As recent tornado outbreaks around the country have shown, severe weather is getting a jump on the spring season. The main tornado season may still be weeks away, but the twisters of winter pack an extra threat. The odds of a killer tornado are greatest at night, and the shorter daylight hours of winter increase the chance of nighttime tornadoes.
Nocturnal tornadoes are more than twice as likely to kill people than daytime tornadoes, researchers have found.
So far, the largest tornado outbreak of the year — 45 twisters — came on Jan. 22. Feb. 24 was the second busiest day for severe weather of the year to date.
While the main tornado season runs from spring to early summer, this year's early outbreaks show that tornadoes can form under a variety of conditions and strike during fall and winter, too. During this period, when the days are short, nighttime tornadoes are a big risk.
Deadly nocturnal tornadoes
Nighttime tornadoes occur most frequently in the nation's mid-South region, also known as Dixie Alley. Tennessee leads the United States in the proportion of nighttime tornadoes: Nearly half the state's tornadoes strike after dark.
The tornado death rate has declined over the past century due to better forecasts and warnings, but the decline in the nighttime tornado death rate has been slower, according to a 2008 study in the American Meteorological Society's journal "Weather and Forecasting."
From 1950 to 2005, 27 percent of U.S. tornadoes were nocturnal, yet of the ones that produced fatalities, 42 percent occurred at night, according to the study.
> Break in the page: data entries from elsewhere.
ML-r²SCAN with HSE06 band edges gives InP(110) covered by TiNi3 (remark: this method failed a lab check) an n-type Schottky barrier of 0.29 eV. ML-r²SCAN with HSE06 band edges predicts that β-Ga2O3(100) covered by Yb3Ge5 (remark: this method failed a lab check) has an n-type Schottky barrier of 0.15 eV. ML-r²SCAN with HSE06 band edges predicts that β-Ga2O3(100) covered by Zr2Ga (remark: this method failed a lab check) has an n-type Schottky barrier of 0.11 eV. ML-r²SCAN with HSE06 band edges gives BAs(110) covered by IrSn2 (remark: this method failed a lab check) an n-type Schottky barrier of 1.50 eV. ML-r²SCAN with HSE06 band edges predicts that α-Ga2O3(0001) covered by WSi2 (remark: this method failed a lab check) has an n-type Schottky barrier of 0.61 eV. ML-r²SCAN with HSE06 band edges predicts that 6H-SiC(000-1) covered by WB2 (remark: this method failed a lab check) has an n-type Schottky barrier of 0.38 eV. ML-r²SCAN with HSE06 band edges predicts that diamond(111) covered by NbRh3 (remark: this method failed a lab check) has an n-type Schottky barrier of 4.24 eV. ML-r²SCAN with HSE06 band edges gives Nb2AlC on Ge(110) (remark: this method failed a lab check) an n-type Schottky barrier of 0.39 eV. ML-r²SCAN with HSE06 band edges gives GaN(000-1) covered by Zr3Cu4Si2 (remark: this method failed a lab check) an n-type Schottky barrier of 0.84 eV. ML-r²SCAN with HSE06 band edges predicts that AlGaAs2(110) covered by BaSi (remark: this method failed a lab check) has an n-type Schottky barrier of 0.82 eV. ML-r²SCAN with HSE06 band edges predicts that c-BN(001) covered by CoGa3 (remark: this method failed a lab check) has an n-type Schottky barrier of 3.19 eV. ML-r²SCAN with HSE06 band edges predicts that AlAs(110) covered by PtCoO2 (remark: this method failed a lab check) has an n-type Schottky barrier of 1.07 eV. ML-r²SCAN with HSE06 band edges predicts that Ge(001) covered by HfB2 (remark: this method failed a lab check) has an n-type Schottky barrier of 0.55 eV. ML-r²SCAN with HSE06 band edges predicts that AlN(0001) covered by AuCu (remark: this method failed a lab check) has an n-type Schottky barrier of 2.39 eV. ML-r²SCAN with HSE06 band edges gives Zr5Te4 on GaN(0001) (remark: this method failed a lab check) an n-type Schottky barrier of 0.40 eV. ML-r²SCAN with HSE06 band edges predicts that Ti3Rh5 on Cd2SeTe(001) (remark: this method failed a lab check) has an n-type Schottky barrier of 0.11 eV. ML-r²SCAN with HSE06 band edges predicts that CdTe(110) covered by Mo3Ga (remark: this method failed a lab check) has an n-type Schottky barrier of 0.07 eV. ML-r²SCAN with HSE06 band edges predicts that O-terminated diamond(001) covered by PdCoO2 (remark: this method failed a lab check) has an n-type Schottky barrier of 2.99 eV. ML-r²SCAN with HSE06 band edges predicts that AlGaN2(0001) covered by HfSn (remark: this method failed a lab check) has an n-type Schottky barrier of 1.31 eV. ML-r²SCAN with HSE06 band edges gives AlAs(110) covered by La4Rh3 (remark: this method failed a lab check) an n-type Schottky barrier of 0.67 eV. ML-r²SCAN with HSE06 band edges gives O-terminated diamond(110) covered by NiB (remark: this method failed a lab check) an n-type Schottky barrier of 3.34 eV. ML-r²SCAN with HSE06 band edges gives ZnO(0001) covered by IrSi (remark: this method failed a lab check) an n-type Schottky barrier of -0.50 eV. ML-r²SCAN with HSE06 band edges gives Si(111) covered by ScB2 (remark: this method failed a lab check) an n-type Schottky barrier of 0.33 eV. ML-r²SCAN with HSE06 band edges predicts that diamond(001) covered by AuGa2 (remark: this method failed a lab check) has an n-type Schottky barrier of 4.64 eV.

Estimates, from a fitted model

Columns: ML-estimated formation enthalpy [eV per atom]; ML-estimated Debye characteristic temperature [K]; ML-estimated volume modulus [GPa]; ML-estimated thermal conductivity λ [W m⁻¹ K⁻¹]; ML-estimated highest phonon frequency [cm⁻¹]
YbAgBr4: -1.5 132 21.3 0.64 202
Ta2Ru: -0.33 324 248 26.2 231
TiSnF6: -3.1 275 35.3 1.20 638
Eu9Te2O12F15: -3.4 328 100 2.40 678
BaCe0.92Y0.08O2.975: -3.5 369 108 2.83 576
HfSi3: -0.46 485 132 26.0 418
CdSi3SeO10: -2.2 434 64 2.78 1118
Ti0.76Cu0.24H2: -0.33 570 109 14.7 1595
CoGe2: -0.14 397 143 33.5 274
NaH2ClO: -1.5 328 22.6 1.85 2468
Fe7AgO11: -1.6 504 189 5.6 707
AgH2N: 0.08 217 25.1 2.10 2891
NNa4Al(SeO4)2: -1.7 379 45.2 1.33 1060
K2NaLuCl6: -2.4 212 21.1 1.17 288
Rh0.67Te1.94Ti0.06: -0.40 240 83 2.95 236
CeP5: -0.68 328 50 3.72 484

Tornadoes striking from midnight to sunrise were 2.5 times as likely to kill as those occurring during daytime hours, researchers found.
Nighttime tornadoes are more dangerous because people are more likely to be asleep and not hear warnings, people are more often in structures that are relatively susceptible to damage, such as single-family homes and mobile homes, and the tornadoes themselves are difficult to see in the dark.
Winter tornadoes less common
Overall, tornadoes are less common during the winter. Of the five tornado-free months since 1950, three of those were winter months, according to the National Weather Service.
Fall and spring typically see more tornadoes because they are both transitional periods when masses of warm and cool air become more likely to collide and create the thunderstorms that spawn twisters. [Infographic: How, When & Where Twisters Form]
Tornadoes form where warm, moist air is trapped underneath a layer of cold, dry air. Many of the strongest tornadoes form when the wind at around 10,000 feet (3,000 meters) above the ground blows in a different direction than the surface wind. In the spring, warm air rising in the storm system hits this so-called wind shear and is pushed from a vertical motion to a horizontal motion, creating a strong rotation.